NEGRO PROGRESS ALONG LEARNING'S HIGHWAY

THREE hundred years of Pilgrim history have unfolded themselves in America, and recently nations have joined hands across the ocean in the celebration of the Tercentenary of the sailing of the Mayflower. It was fitting that this should be. That small boat, with all that it represents, has come to fill too large a place in our national life to be forgotten or ignored. The little "band of exiles" which it carried built themselves and their ideals into the very foundations of our social order. They came, and the story of the America that is can never be told without them. There were other groups, which came in those early days, however; and they too left their imprint upon our national character.

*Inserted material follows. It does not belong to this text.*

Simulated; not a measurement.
{"formula": "FrYTe2", "space_group": "R-3m", "property": "refractive index and optical absorption", "method": {"name": "r²SCAN with spin–orbit coupling, by independent particles, with the shift that would give HSE06's gap without the coupling, and without excitons, local fields or phonons", "program": "dft", "known_error": "In our tests it missed 15 measured gaps of compounds of Tl, Pb or Bi by 0.4 eV on average, mostly too low, and eight refractive indices were 4% too high."}, "notes": ["Each transition is smeared by 0.1 eV, which limits how well an onset is placed.", "The onsets share the error of HSE06's gap. In our tests on 150 semiconductors to which it gave 1 to 4 eV, HSE06 missed the measured gap by 0.3 eV on average, and was up to about 1 eV too narrow in ionic ones.", "The remaining notes are on the crystal's structure and ground state.", "Nearly all the compounds of Fr from which the hull is built are copies of like elements' compounds, so a missing competing phase is likelier than usual.", "The gap in r²SCAN+rVV10 is typically 20 to 30% too narrow, by our tests.", "With spin–orbit coupling a gap in r²SCAN+rVV10 is usually too narrow, so it needn't be nearer the real one than the gap without."], "structure": {"cell": {"a": 4.51, "c": 27.083}, "sites": [["Fr", "3a", 0, 0, 0], ["Y", "3b", 0, 0, 0.5], ["Te", "6c", 0, 0, 0.2292]], "relaxed_in": "r²SCAN+rVV10", "starting_structure": "a guess, made by putting other elements into another crystal's structure, with its cell estimated from like compounds, by learned potentials and a fit to DFT's volumes"}, "values": {"refractive_index_at_long_wavelengths": 2.49, "electronic_permittivity": 6.22, "refractive_index_at_589_nm": 2.85, "refractive_index_at_589_nm_by_polarisation": {"across c": 2.89, "along c": 2.77}, "birefringence_at_long_wavelengths": 0.069, "birefringence_at_589_nm": 0.115, "abbe_number": null, "onset_of_direct_absorption_at_1_per_μm_eV": 2.39, "onset_above_band_gap_eV": 0.74, "onset_of_direct_absorption_at_10_per_μm_eV": 2.6, "direct_absorption_at_589_nm_per_μm": 0, "efficiency_of_an_ideal_solar_cell_0.5_μm_thick_by_direct_absorption_percent": 10.2}, "ground_state": {"method": "r²SCAN+rVV10", "program": "dft", "energy_above_hull_meV_per_atom": 0, "magnetic_order": "none"}, "notes_on_the_results": {"notes": ["Every transition is moved up by 0.31 eV, which without the coupling would make the least direct gap 2.40 eV, as in HSE06. The coupling narrows r²SCAN's least direct gap by 0.28 eV, to 1.82 eV, which the shift makes 2.13 eV. It narrows r²SCAN's band gap by 0.28 eV, and the same change turns the 1.94 eV in HSE06 into 1.66 eV.", "Some polarisation reaches 1 per μm at 2.28 eV, and at 2.45 eV all of them do, a spread of 0.16 eV. By axis, it is first reached at 2.45 eV across c and 2.28 eV along c.", "Up to 9 eV, the mean ε₂, smoothed by 0.1 eV, has peaks of 6.9 at 3.2 eV and 7.2 at 5.0 eV.", "The mean index rises by 0.6183 from 656 to 486 nm, for an Abbe number of 3.0, which doesn't count, since the crystal absorbs at or near those wavelengths.", "Sunlight (AM1.5G) offers 23.9 mA/cm² above the band gap of 1.66 eV, of which a film 500 nm thick on a mirror, with no reflection at its front, absorbs 8.4 by direct transitions. With only the radiative loss of a perfect absorber with that gap, a film's efficiency would be 10.2%. With so indirect a gap a real film also absorbs with a phonon's help, as silicon does, and could be far more efficient.", "Without the coupling, by the same functional and shift, absorption would reach 1 per μm at 2.65 eV, which is 0.71 eV above its band gap of 1.94 eV; the index at 589 nm would be 2.79; a film's efficiency would be 7.1%."]}, "run_times": {"this_property": ["r²SCAN single point, 2 runs (4 atoms): 6 s (50 k-points) and 8 s (256 k-points) on 4 vCPUs (Intel Xeon).", "r²SCAN single point with band energies, 2 runs (4 atoms, 50 k-points): 6 s (bands at 13 k-points) and 14 s (bands at 48 k-points) on 4 vCPUs (Intel Xeon).", "HSE06 single point with band energies (4 atoms, 50 k-points, bands at 2 k-points): 11 s on 16 vCPUs (Intel Xeon).", "r²SCAN+SOC single point with band energies (4 atoms, 50 k-points, with a search for the band edges over many further k-points): 38 s on 16 vCPUs (Intel Xeon).", "r²SCAN+SOC single point with independent-particle optics (4 atoms, 100 k-points, 12,500-point k-mesh for the optics, 66 empty bands): 47 min on 16 vCPUs (Intel Xeon).", "r²SCAN single point with independent-particle optics (4 atoms, 100 k-points, 12,500-point k-mesh for the optics, 33 empty bands): 1.7 min on 16 vCPUs (Intel Xeon).", "r²SCAN single point with independent-particle optics (4 atoms, 100 k-points, 33 empty bands, k·p interpolation between the k-points): 4.8 min on 4 vCPUs (Intel Xeon).", "Together these used 13 vCPU-hours."]}}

Early as the Pilgrims were, the Negro had already preceded them. Six months before the Mayflower touched the coast of New England, a small craft, whose name has rotted with her timbers, landed its handful of Negroes on the shores of Virginia. They too were a "band of exiles," but they came neither willingly nor gladly, but of compulsion. Of them no poet wrote:

VIMU

"Amidst the storm they sang,

And the stars heard, and the sea;

And the sounding isles of the dim woods rang
To the anthem of the free."

And yet there has seemed to be little danger that the American Negro would sink into oblivion. In fact, if the proverbial traveler from Mars should ever pause to read the files of our most characteristic American publication, The Congressional Record, he might learn little about the Pilgrims, but at every turn he would be confronted with wellnigh endless dissertations upon the American Negro. Humble in origin, the Negro has been forced against his will to play an important part, and indeed sometimes the leading role, in our national drama.

To-day, even from the standpoint of numbers, the American Negro is a factor to be reckoned with. The handful of three centuries ago had grown to four million by the time of emancipation in 1863, and now the total is ten and one-half millions; sufficient, from the standpoint of numbers, to replace every man, woman, and child in eighteen States of the Union, east and west, and in addition to form a nineteenth colony with a population nearly equal to that of the present District of Columbia.

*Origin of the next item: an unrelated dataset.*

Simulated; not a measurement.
{"formula": "La2Ni16Ga", "space_group": "R3m", "property": "electric field gradients and quadrupole couplings", "method": {"name": "r²SCAN", "program": "our DFT code", "known_error": "In our tests on 74 crystals, none a known magnet or with a U, 83 quadrupole couplings lay typically 10% from the measured ones, but small ones can be far off, and in four salts with nearly degenerate d orbitals Fe's Mössbauer splittings were mostly 1.6 to 3 times too large."}, "notes": ["The gradients are for atoms at rest. Vzz is the tensor's principal value of largest size. A coupling is the size of eQVzz/h, for the isotope's tabulated quadrupole moment Q (Stone, IAEA, INDC(NDS)-0833, 2021). A site's number counts its element's sites in the structure's order.", "The gradients are those of the magnetic state, whose order, uneven filling of the orbitals or slight distortion can give a site a gradient or an asymmetry that the structure's symmetry forbids. Where it makes a site's atoms differ, the largest is given. An NQR line leaves out the hyperfine field of that order, which would split it.", "The remaining notes are on the crystal's structure and ground state.", "r²SCAN can give a metal moments that are too large, or that the real one lacks, and can choose the wrong order."], "caution": "Some of these results are doubtful; see the notes after them.", "values": {"sites": {"La1": {"Vzz_1e21_V_per_m2": 7.54, "asymmetry": 0.0, "isotope": "139La", "quadrupole_coupling_size_MHz": 37.6, "highest_NQR_line_MHz": 8.05}, "La2": {"Vzz_1e21_V_per_m2": 7.57, "asymmetry": 0.0, "isotope": "139La", "quadrupole_coupling_size_MHz": 37.7, "highest_NQR_line_MHz": 8.08}, "Ni1": {"Vzz_1e21_V_per_m2": 0.97, "asymmetry": 0.0, "isotope": "61Ni", "quadrupole_coupling_size_MHz": 3.8, "highest_NQR_line_MHz": 1.9}, "Ni2": {"Vzz_1e21_V_per_m2": -2.05, "asymmetry": 0.35, "isotope": "61Ni", "quadrupole_coupling_size_MHz": 8.02, "highest_NQR_line_MHz": 4.09}, "Ni3": {"Vzz_1e21_V_per_m2": 1.06, "asymmetry": 0.14, "isotope": "61Ni", "quadrupole_coupling_size_MHz": 4.13, "highest_NQR_line_MHz": 2.07}, "Ni4": {"Vzz_1e21_V_per_m2": -1.99, "asymmetry": 0.87, "isotope": "61Ni", "quadrupole_coupling_size_MHz": 7.8, "highest_NQR_line_MHz": 4.36}, "Ni5": {"Vzz_1e21_V_per_m2": 1.47, "asymmetry": 0.17, "isotope": "61Ni", "quadrupole_coupling_size_MHz": 5.76, "highest_NQR_line_MHz": 2.89}, "Ga": {"Vzz_1e21_V_per_m2": -0.17, "asymmetry": 0.0, "Vzz_axis": "along c (towards a neighbouring Ni)", "isotope": "69Ga", "quadrupole_coupling_size_MHz": 0.707, "highest_NQR_line_MHz": 0.354}}}, "structure": {"cell": {"a": 8.357, "c": 12.141}, "sites": [["La", "3a", 0, 0, 0], ["La", "3a", 0, 0, 0.3107], ["Ni", "3a", 0, 0, 0.5529], ["Ni", "9b", 0.1635, 0.8365, 0.8285], ["Ni", "9b", 0.1672, 0.8328, 0.485], ["Ni", "9b", 0.1694, 0.8306, 0.1412], ["Ni", "18c", -0.0002, 0.2893, 0.6506], ["Ga", "3a", 0, 0, 0.7444]], "relaxed_in": "r²SCAN", "starting_structure": "a calculated one from the Alexandria database"}, "ground_state": {"method": "r²SCAN", "program": "our DFT code", "energy_above_hull_meV_per_atom": 36, "magnetic_order": "ferromagnetic"}, "notes_on_the_results": {"notes": ["By Löwdin's projections, Ga's p orbital along the axis of Vzz holds 0.84 electrons, and the two across it 0.91 each on average. These counts move charge from anions to cations, so they compare only between sites with like neighbours, and to about 0.03 electron. In our tests an imbalance of under 0.2 electron followed the gradient poorly.", "The gradient at Ni1, Ni2, Ni3, Ni4 and Ni5 is less sure than the known error says. In our repeats of gradients over 0.3 × 10²¹ V/m² that passed our other checks, our DFT code's and VASP's sizes differed by over a quarter at 17 of 48 sites of Ni and 12 of 44 of Ir, against 4% of all others.", "At La1, La2, Ni1, Ni2, Ni3, Ni4 and Ni5, a coarser mesh of k-points may change the gradient by up to a quarter, or by 0.04 × 10²¹ V/m² where it is small.", "Where the asymmetry is near 1, Vzz's sign and axis say little."]}, "run_times": {"this_property": ["Our DFT code, r²SCAN single point with electric field gradients, 2 runs (19 atoms, spin-polarised): 2.2 min (400 k-points) and 2.8 min (864 k-points) on 16 vCPUs.", "Our DFT code, r²SCAN single point (19 atoms, 400 k-points, spin-polarised): 98 s on 16 vCPUs (AMD EPYC).", "Together these used 1.8 vCPU-hours."]}}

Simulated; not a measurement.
{"formula": "C4H6DyFO6", "space_group": "C2/m", "property": "surface energy and band edges", "of": {"face": "(0 0 1)", "termination": "2 H, with O at 0.34 Å and 2 O at 1.91 Å beneath it as cut"}, "method": {"name": "r²SCAN+rVV10 on a slab, with HSE06 for the band edges that are marked so", "program": "our DFT code", "known_error": "In our tests on ten faces, ionisation energies were on average 0.4 eV off in HSE06 and 0.8 in r²SCAN, and up to 1.1 and 1.7 too low (MgO), and seven faces' affinities 0.3 and 0.4 eV off on average, and up to 0.9 and 1.2; the surface energy is untested."}, "notes": ["The band edges are the crystal's own, and leave out the face's states in the gap.", "Layers, chains or molecules can stay where the learned potential left them, with forces under the limit, so the outer atoms' moves are unsure.", "The cut isn't flat, but goes round some atoms.", "The cut breaks only hydrogen bonds, 9.1 H···O (1.89 Å) per nm², for the two new faces together.", "The band edges leave out the 4f levels of Dy, which may really lie in the gap and set the ionisation energy or the affinity.", "The slab is bare and stoichiometric. A learned potential (PET-OMat) chose its cut and starting positions, from which r²SCAN+rVV10 relaxed it, with its middle held. A reconstruction may have been missed.", "The remaining notes are on the crystal's structure and ground state.", "Dy is calculated as trivalent, with its 4f electrons held in the core, so their moment and levels are left out. Its PAW file is pslibrary's, regenerated with an added f projector that was set by agreement with VASP.", "The gap in r²SCAN+rVV10 is usually too narrow, but the 4f levels that are left out, above all Pr's and Tb's, can really lie inside a wide gap, and make the real one narrower still."], "structure": {"cell": {"a": 9.018, "b": 9.714, "c": 8.809, "beta": 119.22}, "sites": [["Dy", "4i", 0.1003, 0, 0.2358], ["H", "8j", 0.0504, 0.3906, 0.242], ["H", "8j", 0.1223, 0.3359, 0.9596], ["H", "8j", 0.1698, 0.078, 0.5835], ["C", "8j", 0.0872, 0.3752, 0.8301], ["C", "8j", 0.1324, 0.2707, 0.7319], ["O", "4i", 0.2067, 0, 0.5399], ["O", "4i", 0.3257, 0, 0.1594], ["O", "8j", 0.079, 0.1492, 0.7211], ["O", "8j", 0.2206, 0.3088, 0.6652], ["F", "4g", 0, 0.1312, 0]], "relaxed_in": "r²SCAN+rVV10", "starting_structure": "a measured one from the Crystallography Open Database", "slab": {"atoms": 108, "thickness_A": 23.1, "surface_cell": {"a": 6.63, "b": 6.63, "gamma": 94.3}}}, "values": {"surface_energy_J_per_m2": 0.33, "cleavage_energy_meV_per_A2": 41.1, "ionisation_energy_eV": 6.95, "electron_affinity_eV": 1.68, "ionisation_energy_hse06_eV": 7.81, "electron_affinity_hse06_eV": 1.21, "gap_at_face_eV": 5.13, "filled_surface_states_above_valence_top_eV": 0.14, "tensile_surface_stress_averaged_over_directions_N_per_m": 0.5, "outer_atoms_move_out_from_slab_middle_A": {"H": -0.23}}, "ground_state": {"method": "r²SCAN+rVV10", "program": "our DFT code", "energy_above_hull_meV_per_atom": 127, "magnetic_order_without_4f_moments": "none"}, "notes_on_the_results": {"notes": ["Another cut of this face gives 0.41 J/m².", "The remaining notes are on the crystal's structure and ground state.", "Its volume ends 6% smaller than in the measured structure from which it began. The calculation leaves out thermal and zero-point expansion."]}, "run_times": {"this_property": ["The learned potential PET-OMat, first guess at the structure, which DFT may not use (36 atoms): 16 s on 4 vCPUs (AMD EPYC).", "The learned potential PET-OMat, screening and relaxations of candidate slabs, 4 runs: from 5.5 min (at most 128 atoms, 1 face) to 24 min (at most 128 atoms, 10 faces) on 16 vCPUs (AMD EPYC), summing to 46 min.", "Our DFT code, r²SCAN+rVV10 relaxation in a fixed cell, 12 runs (cell with vacuum): from 35 s (72 atoms, 9 k-points, 9 steps) to 68 s (108 atoms, 6 k-points, 13 steps) on 16 vCPUs (AMD EPYC), summing to 9.7 min.", "Our DFT code, r²SCAN+rVV10 single point, 19 runs: from 5 s (36 atoms, 48 k-points) to 40 s (108 atoms, 16 k-points, cell with vacuum) on 16 vCPUs (AMD EPYC), summing to 7.0 min.", "Our DFT code, r²SCAN+rVV10 single point (36 atoms, 4×4×4 k-mesh): 8 s on 16 vCPUs (AMD EPYC).", "Our DFT code, r²SCAN+rVV10 single point with band energies, 7 runs: from 6 s (36 atoms, 30 k-points, bands at 1 k-point) to 63 s (108 atoms, 12 k-points, bands at 17 k-points, cell with vacuum) on 16 vCPUs (AMD EPYC), summing to 5.4 min.", "Our DFT code, r²SCAN+rVV10 single point with band energies (36 atoms, 18 k-points, bands at 1 k-point): 14 s on 4 vCPUs (AMD EPYC).", "Our DFT code, HSE06 single point with band energies (36 atoms, 18 k-points, bands at 2 k-points): 70 s on 16 vCPUs (AMD EPYC).", "Our DFT code, HSE06 single point, 5 runs (72 atoms, 4 k-points, cell with vacuum): 8.3 to 13 min each on 16 vCPUs (AMD EPYC), summing to 54 min.", "Together these used 33 vCPU-hours.", "These runs were for 6 cuts of its faces together."]}}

And the Negro of the present is no longer a bondsman; he is not a chattel; he is a citizen of a free country, whose integrity and permanence depend upon the character and intelligence of its

citizenry. Surely the progress which the Negro has made along the highway of learning is a matter of common and vital concern to all of us.

EDUCATION IN THE EARLY DAYS

It is common to speak of the rapid advance which the Negro has made in the field of education since the Civil War. To complete the picture it must be recalled that the education of the Negro really began much earlier than that. The facts that the Negro had come to use the English language, that he had learned something of Jesus Christ and the white man's religion, and that he had adopted many habits and ideas of his white master are but indications of a process of education which had been going on almost unconsciously. In the early days, before the development of our industrial life made the keeping of large numbers of slaves economically profitable, there was relatively little opposition to the education of the Negro. Masters educated their slaves that they might serve more effectively; sympathetic persons sought to improve the condition of the helpless by enlightening their minds; and missionaries labored with them in order that they might learn to read the Bible. Negroes learned to appreciate and write poetry; they mastered bookkeeping and correspondence; they studied science; they became proficient in mathematics, and they delved in philosophy. Negroes were even employed to teach white students.